Grilled Eggplant “Caprese” Salad
October 7, 2013
When it comes to grilled eggplant, the key is to allow it to grill long enough to allow it to soften from its original firm state. Here’s one of my favorite, yet simple to execute, recipes which gives the eggplant a flavor filled punch with the addition of a balsamic herb marinade.
1 large eggplant, cut in to ½-inch slices
½ lb. Fresh mozzarella cut in to ½-inch slices
1/4 cup fresh basil leaves
1 cup grilled eggplant marinade (recipe follows)

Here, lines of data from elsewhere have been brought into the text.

Computed values

compound	symmetry	case	functional	remark	result
O vacancy near the interface of monoclinic-phase HfO$_{2}$(001) on an amorphous SiO$_{2}$ layer	-	0.2 Å into the monoclinic HfO2 from interface 1, at a site bonded to 2 Hf + 1 Si	HSE06	one site in one model; this method missed its lab check; includes rebonding	vertical level above valence band of monoclinic HfO2 (charge -2 to -1) 4.45 eV; relaxation energy after the vertical transition (charge -2 to -1) 1.12 eV; mass-weighted displacement ΔQ between the charge states (-1/-2) 9.3 amu^½ Å
α-quartz SiO$_{2}$	P3$_{2}$21, trigonal	complex formed by Si-site Hf and an O vacancy (Hf$_{\mathrm{Si}}$–V$_{\mathrm{O}}$), charge +1, spin 1/2, about C1 symmetry, nucleus: O with 2 Si at 1.59 to 1.65 Å, 1.59 Å from the atom with the most spin	r2SCAN on HSE06 geometries	this charge is never the stable one; in a test radical the isotropic part was over 25% off the all-electron value	isotropic ¹⁷O hyperfine coupling a -60.5 MHz; axial ¹⁷O hyperfine coupling b (A∥ = a + 2b) -12.9 MHz
Pd	Fm$\bar{3}$m, cubic	vacancy-trapped oxygen, oxygen with 3 Pd in its first coordination shell	r2SCAN	run without spin, though r2SCAN would give the crystal moments; rough, from a coarse k-mesh	relaxation volume 0.8 Å³
zinc blende SiGe	F$\bar{4}$3m, cubic	interstitial H (H$_{\mathrm{i}}$), atomically ordered alloy, net magnetization 1 μB/cell (q = 0), 0 μB/cell (q = -1)	DD-r2SCAN	one charge is never the lowest (negative U); such barriers missed their lab check, and real ones can be far lower	Marcus capture barrier (electron capture at charge 0) 1.47 eV; Marcus capture barrier (hole capture at charge -1) 0.02 eV
an O vacancy holding one H in amorphous In-Zn oxide (In:Zn = 1:3)	-	mean over 4 sites with 2 In + 2 Zn around the site	HSE06	a learned potential made the glass; not checked against measurements; the RPA puts such levels lower in energy; some of its traps are shallow in r2SCAN, and may ionise in a larger cell	transition level below conduction band (+1/-1) -1.08 eV; transition level below conduction band (+1/-1, after any downhill hop at each charge) -1.08 eV
intermediate in the aqueous cleavage of the Ta-N bond of TaO(OH)2-NHTaO(OH)2 (a cluster model of the oxidised surface of a nitride of Ta) by HO2⁻ (keeping its O-O bond)	-	3 further explicit waters, etchant at 1 mol/L, a path on which the metal first binds the new group; at this point: with the bond whole and a new group other than water on the metal	B3LYP-D4/C-PCM	-	Ta-N distance (bond to the leaving group) 2.286 Å
Si	-	interstitial Tc (Tc$_{\mathrm{i}}$), charge -1, spin 1, about Td symmetry, nucleus: Si with 4 Si at 2.35 to 2.38 Å and 1 Tc at 2.72 Å, 2.72 Å from the atom with the most spin, mean of 6 alike	DD-PBE0 on HSE06 geometries	sensitive to the k-mesh; the isotropic part lacks core polarization	isotropic ²⁹Si hyperfine coupling a 9.59 MHz; axial ²⁹Si hyperfine coupling b (A∥ = a + 2b) -0.32 MHz
a-InGaZnO$_{4}$ cooled at a rate of 270 × 10¹² K/s	-	interstitial H (charge 0; as H on metal; nearest metals Zn at 1.7 Å, Zn at 1.9 Å, In at 2.7 Å, Ga at 2.9 Å and Ga at 3.1 Å)	LAK on r2SCAN geometries	not checked against measurements; a learned potential made the glass; the structure isn't a minimum in HSE06; this form is never the stable one in HSE06	standard deviation of the whole ESR pattern from In, Ga and H hyperfine splittings 13.6 mT; standard deviation of the whole ESR pattern from In, Ga and H hyperfine splittings (without the nucleus that adds most) 8.1 mT; participation ratio of the spin (as a share of a cell of about 170 atoms) 0.067
solid Ga(C8H20N3)H2 (C8H20N3 has SMILES CN(C)CC[N-]CCN(C)C)	-	molecular crystal, space group Pbcn, 4 formula units per primitive cell	r2SCAN+rVV10//rev-vdW-DF2	the same calculation in rev-vdW-DF2 missed its lab check on differences between like compounds	static sublimation energy (no vibrations) 90.7 kJ/mol; sublimation enthalpy at 298 K (estimated as the static energy minus 2RT) 85.7 kJ/mol
Cu diffusion along the Σ9 (221)[1-10] symmetric tilt grain boundary in fcc Au	-	-	PBEsol	the same calculation in r2SCAN missed its lab check	energy of the substitutional Cu above the most stable state of Cu there 0.00 eV; energy of the pair of substitutional Cu and a vacancy on Au sites above the most stable state of Cu there 0.58 eV; energy of the Cu interstitial or interstitialcy above the most stable state of Cu there 0.19 eV
bare NiAl(110)	-	O atom (bonded to H and C, and to Al of the surface) of intact adsorbed CF3COOH, coverage 1.08 per nm²	PBEsol ΔSCF on r2SCAN+rVV10 geometries	its lab check passed, but had no case like this	core-level O 1s binding energy (from the Fermi level, calibrated to one measured line) 533.00 eV
Pca2_1 HfO$_{2}$ (111) slab in vacuum (4 cation layers)	-	polar c axis, 45 Å² surface cell with 4 H$_{2}$O adsorbed per face and 1 H⁺ moved from the P+ face to the P− face	r2SCAN+rVV10	not checked against measurements	mean bond length of O bound to 3 cations (at the polarization's negative face) 2.12 Å; mean Bader charge of O bound to 3 cations (at the polarization's negative face) -1.32 e; mean bond length of O bound to 4 cations (at the polarization's negative face) 2.16 Å; mean Bader charge of O bound to 4 cations (at the polarization's negative face) -1.33 e; mean bond length of OH bound to 1 cation (at the polarization's negative face) 2.17 Å; mean Bader charge of OH bound to 1 cation (at the polarization's negative face) -0.69 e
gaseous CHF2CHF	-	name: 1,2,2-trifluoroethyl radical	PBE0-D3(BJ)//ωB97X-D3(BJ)	-	adiabatic ionization energy 9.34 eV
the reaction 2 MoOF4(g) + 3/2 CH3OH(g) → Mo(s) + MoO2F2(g) + 3/2 CO(g) + 6 HF(g)	-	-	ωB97M(2) with measured sublimation enthalpies	the same calculation in ωB97M-V missed its lab check	reaction enthalpy at 298 K 2.12 eV
(110)Si/SiO$_{2}$ structure	-	Si atom (bonded to 3 O at 1.62 to 1.63 Å and 1 Si at 2.55 Å; 1.3 Å from the defect's centre; 5.3 Å into the amorphous SiO2 from the interface) at an O vacancy (charge 0; 5.5 Å into the amorphous SiO2 from the interface) in a stack	r2SCAN ΔSCF on HSE06 geometries	atoms' shifts narrowly missed their lab check; one small model of the interface; the frozen core made Si's shifts 12% too large in test molecules; includes this model's interface dipole	core-level Si 2p binding-energy shift (relative to the mean line inside the Si without the defect) 3.57 eV
β-Si3N4(0001) with 6.0 NH2 and 6.0 NH per nm²	-	surface N atom (bonded to 2 H and Si, and to Hf of the adsorbate; donating an H bond to N; level with the adsorbate-free surface's top heavy atom) beside intact adsorbed HfCl4, coverage 0.67 per nm²	r2SCAN ΔSCF on r2SCAN+rVV10 geometries	its lab check passed, but had no case like this	core-level N 1s binding energy (from the vacuum level of the adsorbate-free surface, calibrated to one measured line) 402.70 eV; core-level N 1s binding-energy shift (relative to the substrate's own line) 2.28 eV; initial-state part of the N 1s shift (relative to the substrate's own line) 1.74 eV; final-state (screening) part of the N 1s shift (relative to the substrate's own line) 0.54 eV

Prepare grill for high heat cooking. Combine eggplant slices and marinade in a large zip-top bag, shake well until all of the eggplant slices are completely covered with the marinade. Set aside for 30-45 minutes to allow the flavors to completely meld. Remove eggplant from marinade and pat dry. Grill eggplant for approximately 5 minutes per side until fully softened. Remove eggplant from the grill and prepare the salad by layering alternating slices of eggplant and fresh mozzarella, adding a basil leaf between each layer. Serve immediately.
Grilled Balsamic Herb Marinade
¾ cup extra virgin olive oil
¼ cup balsamic vinegar
2 cloves garlic, minced
¼ tbsp. fresh thyme leaves
¼ tbspn chopped fresh rosemary leaves
Kosher salt and freshly ground black pepper to taste
Combine all ingredients in a small bowl and whisk until fully combined.